MDC Alliance secretary-general Chalton Hwende told NewsDay that executive mayors would help drive government’s devolution programme because they would be working full-time.
Last year, residents’ associations also called for the return of executive mayors, arguing that town clerks, chamber secretaries and other top managers in local authorities had become more powerful than ceremonial mayors.
“The collapse of service delivery in most local authorities can only be fixed by devolving power to councils and limiting the role of the Local Government minister. The return of the executive mayor is a must,” Hwende tweeted.
He said elected executive mayors should have executive powers and exercise them on behalf of the ratepayers.
The system of executive mayors came into existence in 1997 after an amendment to the Urban Councils Act.

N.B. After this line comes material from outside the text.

According to HSE06-D3(BJ)//r²SCAN+rVV10, the reaction Li(NH3)* + F* → Li vacancy + LiF(NH3)(g) at a top Li atom (originally bonded to 5 F) on LiF surface with (100) orientation (surface area of 1.18 nm² per cell) (remark: not checked against measurements) has a desorption energy of the volatile etch product of 3.74 eV. According to r2SCAN, an In atom (bonded to 4 O; to 5 O without the defect; 2.98 Å from the defect) at an O vacancy (charge +2; the missing O was bonded to 3 In; nearest metals In at 2.3 Å, In at 2.4 Å, In at 3.0 Å, Ga at 3.5 Å and In at 3.6 Å) in amorphous InGaZnO4 of low density (5.53 g/cm³) (remark: not checked against measurements; a learned potential made the glass; includes a lasting rearrangement of the glass; without the cell's charged background, about 0.2 eV higher per unit of positive charge; with the core hole its sign may differ) has an initial-state ΔBE(In 1s) vs. the In mean in the defect-free film of 0.69 eV and an initial-state ΔBE(In 1s) vs. the same atom without the defect of 0.51 eV.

However, it was abolished in 2008 after the government said the system interfered with the authority of town clerks.
Mayors are now elected by councillors.
Suspended Harare mayor Jacob Mafume (MDC Alliance) last year said ceremonial mayorship was negatively affecting service delivery.
Urban Councils Association of Zimbabwe president Josiah Makombe in July last year also said the government should consider reintroducing executive mayors so that they effectively deal with errant senior council officials.
Government has blamed the opposition which runs most of the country’s urban councils for poor service delivery, but the latter accuses central government of interference.
Harare Residents Trust director Precious Shumba said: “The practical reality is that the enactment of an Act of Parliament reactivating executive mayors is politically determined by the ruling party which has a superior numerical advantage. Mafume’s political party has no power to enact laws given their minority position in Parliament.”
He added that the collapse in service delivery in Harare and most local authorities in Zimbabwe was a result of weak and greedy policymakers who lacked experience in steering council programmes.